Bengaluru: Flying out from the Bengaluru airport will be costlier by a massive 120 per cent from Tuesday following the airport tariff regulator Aera allowing it to revise upwards the user development fee (UDF) for four months. The nation's third busiest airport after New Delhi and Mumbai, plans to use the additional fee to fund its expansion.
"With the Aera order coming into effect from April 16, the UDF for domestic departures will be revised to Rs 306 from Rs 139 while for international departures it will be Rs 1,226 from Rs 558 earlier," Bangalore airport said in a statement Monday.
The new charges for domestic and international travel translate into an increase of 120 per cent and 119 per cent, respectively, it added.

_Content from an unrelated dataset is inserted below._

# A fitted model's guesses

* Mg10Zn2Fe3Re6Si6 (C2/m): ML-r²SCAN interband imaginary permittivity ε″ at 0.75 eV 25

The revised fee is applicable for tickets procured between April 16 and August 15, it said adding the increased fee will be rolled back from August 16.
The Rs 13,000-crore second phase expansion entails construction of a new terminal, a second runway, access roads, and a multi-modal transport hub, company said, adding these work is scheduled to be completed by March 2021.
"This incremental increase in charges will provide us with the much-needed relief as we are in the midst of a Rs 13,000-crore capacity expansion," said Hari Marar, the managing director and chief executive.
As mandated by Aera (Airports Economic Regulatory Authority), the money generated from the incremental UDF hike during these four months, will be deposited in a separate bank account and will be used only to fund the ongoing expansion, he added.
The Kempegowda International Airport began operations in May 2008 and is the second airport build on a PPP model after Kochi which was commissioned in the late 1990s. The airport handled 26.91 million passengers in FY18 and is one of the fastest growing in the world.
Canadian NRI Prem Watsa-run Fairfax owns 54 per cent in the airport and Siemens Projects Ventures 20 hold per cent. Of the remaining 26 per cent, Karnataka government and the Airports Authority holds 13 per cent each, respectively.